[Task description]:
Decide whether each statement agrees with the profile of Alexei Evstratov, answering yes or no and quoting the exact words that settle it. 1. Alexei Evstratov is listed as a senior fellow. 2. The project considers the history of theatergoing in France as theatregoers themselves tell it. 3. The new audiences gained by institutionalized theatrical performances were limited to urban elites.

[Selected text]:
....

Alexei Evstratov

junior fellow
EURIAS cohort 2014/2015
discipline Cultural Studies
Assistant Professor of Russian Literature at the University of Lausanne

Research project

Fictions of Order: Social Representations in the European Theatre from the Napoleonic Wars to the Russian Revolution

 

My project looks at the history of theatergoing in France told by theatregoers themselves. Two very general questions frame my research: (i) How does what one today would call “entertainment” inform individuals’ knowledge of the social world and their place in it? (ii) In this respect what are those specific features of performances whereby members of the audience share the same geographic space (e.g. movie theater, stadium) and can see and interact with each other? To put it more synthetically – what happens when an individual encounters a fictional representation of social reality as part of an audience, and how is it important for the individual’s aesthetic experience and everyday life?

 

My investigation into the cultural history of theatergoing focuses is on the “long” eighteenth century and, more specifically, on the French Revolution.

Eighteenth-century France was the paragon of a “cultural empire”; its domestic policies and international status were in many ways grounded in the prestige of francophone cultural production. While the French Revolution changed the political regime and reconfigured social groups and institutions, theater has enabled me to observe continuity in the models of subjective perception and political domination, which need to be further explored and interpreted.

 

In many ways eighteenth-century notions of drama and performance inform how we commonly think about social representations, subjective perception and the collective response to spectacles as well as the distinction between private and public spheres. It was during this period that institutionalized theatrical performances rapidly gained new audiences both geographically (from big urban centers to national and international peripheries) and socially (from urban elites to a broader range of audiences). This had a strong impact on certain technologies of performance, from theater architecture to acting and stage effects.

....

[Data records]:
Machine-learning estimates, not calculations

zinc-blende ZnS, Sb hopping between interstitial positions, singly positive / ML-predicted r2SCAN / migration barrier 0.7 eV
GeO2 [P42/mnm], H migration by the interstitial mechanism, rutile, charge -1 / estimated r2SCAN / migration barrier 0.79 eV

Estimated by a model fitted to DFT

Crystal & Functional & Interfacial work of separation [J m-2] \\
\hline
R3̄m Bi₃Se₄(0001)/F4̄3m NiMnSb(111) & ML-predicted r2SCAN+rVV10 & 1.98 \\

These calculated values have been blurred a little, so none is exact.

For reference, the approximate r2SCAN meta-GGA three-dimensional migration energy for migration of the silicon interstitial in zinc blende GaAs (neutral charge state) is 0.85 eV.
The predicted pairing energy for neutral pair from neutral constituents (positive if bound) for a complex of an oxygen-site vacancy and a sodium-for-zinc substitution in wurtzite ZnO (No. 186) (remark: a level of Na_Zn may be missing), using approximate HSE06 hybrid DFT, is 2.1 eV.
The Gibbs energy of GB segregation that approximate r2SCAN meta-GGA assigns to B dissolved in W at 600 K is -3.79 eV.
With exchange and correlation described by approximate HSE06 hybrid DFT, the pairing energy for neutral pair from neutral constituents (positive if bound) for Fe on Ga's site next to In on Ga's site in beta-Ga2O3 (C2/m) is -0.6 eV.
Going by approximate r2SCAN meta-GGA, the upper bound to the energy barrier for migration in three dimensions for migration of the nitrogen interstitial in α-quartz GeO₂ (3+ charge state) should be 1.33 eV.
The conduction band offset Ec(GeS) − Ec(BaSnO₃) for GeS(001)/BaSnO₃(110), according to approximate r2SCAN+rVV10 with HSE06 band edges, is about 0.81 eV.
The approximate HSE06 hybrid DFT result for the (1+/0) level relative to the valence band maximum of Mg on Al's site next to a vacancy of La in rhombohedral LaAlO3 (R-3c) (remark: the host may rearrange around Mg_Al–v_La(+1); a lower state of Mg_Al–v_La(+1) may be missing; the host may rearrange around Mg_Al–v_La(0)) is about 0.42 eV.
Note on Ag on Zn's site next to a vacancy of Zn in zinc-blende ZnS (F-43m) (remark: the host may rearrange around Ag_Zn–v_Zn(0); Ag_Zn–v_Zn can rearrange into a lower defect): pairing energy for neutral pair from neutral constituents (positive if bound) with approximate HSE06 hybrid DFT is 0.28 eV.
In the approximate r2SCAN with HSE06 band edges description of a Sn₃Mo/ZrO₂ gate stack (remark: a learned potential made the glass; doubtful), the p-type Schottky barrier is 3.57 eV.
The approximate HSE06 hybrid DFT prediction for the highest transition-state energy among solute hops of Zr migration by the vacancy mechanism in Al2O3 (R-3c, corundum, on Al's site, paired with a vacancy of Al, charge -2) is about 2.26 eV.
The table lists the approximate HSE06 hybrid DFT pairing energy for neutral pair from neutral constituents (positive if bound) for a complex of a magnesium-for-aluminum substitution and a hafnium-for-aluminum substitution in theta-Al₂O₃ (No. 12) as 5.70 eV.
Approximate r2SCAN (Ansatz, on a learned potential's structure, grain ang: 11, mesh ang: 32) puts the segregation energy per defect for a Σ3(112) grain boundary in W with Si for its tight atom at about -0.36 eV.
Turning to the Ge₀.₅Si₀.₅/Sn₀.₁₂₅Ge₀.₈₇₅ interface, coherently strained to (001)-oriented Ge, the approximate HSE06 with spin–orbit coupling valence band offset Ev(Si₀.₅Ge₀.₅) − Ev(Ge₀.₈₇₅Sn₀.₁₂₅) amounts to -0.76 eV.
[approximate r2SCAN+rVV10 with HSE06 band edges] The valence band offset Ev(ZrSeS) − Ev(PtS₂) for PtS2 on ZrSeS (remark: this method failed a lab check: barrier for holes) is about 1.12 eV.

Estimates for ideal, clean interfaces

LaBi(100)/Ca3PN(100) stack; estimated r²SCAN+rVV10 (remark: this method failed a lab check: work of separation); W_sep 1.28 J/m2
WC(10-10)/Nb3Si(100) stack; estimated r²SCAN+rVV10; W_sep 4.27 J/m2
ZrC(100)/CuAu3(110) stack; estimated r²SCAN+rVV10; W_sep 2.47 J/m2
Fm-3m HgF2(111) on Fm-3m RbCl(100); estimated r²SCAN+rVV10; W_sep 0.42 J/m2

Machine-learning estimates, not calculations

{"formula": "ZnTe", "sg": "F4̄3m", "case": "Al dopant on a Zn site complexed with a C dopant on a Zn site", "xc": "ML-HSE06", "remark": "shallow levels aren't counted", "transition level (+1/+3) above E_v [eV]": 0.48}
{"formula": "HfSiO4", "sg": "I41/amd", "case": "C on O's site next to Lu on Hf's site", "xc": "ML-predicted HSE06", "remark": "shallow levels aren't counted", "triple acceptor level (-3/-2) above E_v [eV]": 4.42}
{"formula": "β-Ga2O3", "sg": "C2/m", "case": "In on Ga's site next to interstitial Cl", "xc": "estimated HSE06", "remark": "shallow levels aren't counted", "donor level (0/+1) above E_v [eV]": 2.69}
{"formula": "monoclinic HfO₂", "case": "Ta dopant on a Hf site complexed with interstitial Be", "xc": "surrogate HSE06", "remark": "shallow levels aren't counted", "acceptor ionization energy (-1/0) [eV]": 5.15}
{"formula": "monoclinic ZrO₂", "case": "C dopant on an O site complexed with a vacant Zr site", "xc": "ML-HSE06", "remark": "shallow levels aren't counted", "double acceptor level (-2/-1) above E_v [eV]": 4}
{"formula": "HfZrO₄", "sg": "Pc", "case": "Be dopant on a Hf site complexed with interstitial H, chemically ordered alloy", "xc": "ML-predicted HSE06", "remark": "shallow levels aren't counted", "double donor level (+1/+2) above E_v [eV]": 0.62}
{"formula": "4H-SiC", "sg": "P6₃mc", "case": "Ag dopant on a Si site complexed with a P dopant on a Si site", "xc": "surrogate HSE06", "remark": "shallow levels aren't counted", "double acceptor level (-2/-1) above E_v [eV]": 2.07}
{"formula": "zinc-blende AlAs", "case": "K dopant on an Al site complexed with a Si dopant on an Al site", "xc": "ML-predicted HSE06", "remark": "shallow levels aren't counted", "acceptor ionization energy (-1/0) [eV]": 0.8}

Surrogate-model predictions

ML-estimated HSE06 gives the first-neighbour pair formed by Ag at a site normally held by Si and B occupying one Si site in diamond cubic Si a pair binding energy at total charge -1 of 0.27 eV.
ML-predicted HSE06 gives C on N's site next to Te on N's site in β-Si3N4 a binding energy of the pair in charge state +3 of 0.25 eV.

Surrogate-model predictions

According to ML-predicted r²SCAN+rVV10, hexagonal TaS2(0001) grown on cubic Rb2PbCl6(111) (remark: this method failed a lab check: work of separation) has an interface separation energy of 0.22 J m-2. According to ML-predicted r²SCAN+rVV10, cubic HfN(100) grown on hexagonal ZrB2(0001) has an interface separation energy of 3.8 J m-2. According to ML-predicted r²SCAN+rVV10, trirutile Bi2MgO6(100) grown on tetragonal BaHI(001) has an interface separation energy of 0.61 J m-2. According to ML-predicted r²SCAN+rVV10, rock-salt HoS(100) grown on tetragonal Zr3Te(110) has an interface separation energy of 2.07 J m-2. At the ML-predicted r²SCAN+rVV10 level, cubic GaAs(110) grown on orthorhombic ScAlN2(010) [wurtzite (10-10)] shows an interface separation energy of 1.31 J m-2. At the ML-predicted r²SCAN+rVV10 level, Pm-3m HfRu(100) on Pm-3m HoTl(110) shows an interface separation energy of 3.53 J m-2. At the ML-predicted r²SCAN+rVV10 level, trigonal Zr5Te6(11-20) grown on cubic V3Sb(100) shows an interface separation energy of 2.61 J m-2. According to ML-predicted r²SCAN+rVV10, rhombohedral PdCoO2(01-12) grown on monoclinic LaNbO4(22-1) (remark: this method failed a lab check: work of separation) has an interface separation energy of 1.28 J m-2.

Surrogate-model predictions

Q: What does ML-estimated r²SCAN+rVV10 give for the cubic Th(110)/tetragonal MnIr(110) interface?
A: The ideal work of separation (W_sep) is 3.6 J/m².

....

[Result]:
1. No: "junior fellow".
2. Yes: "the history of theatergoing in France told by theatregoers themselves".
3. No: "from urban elites to a broader range of audiences".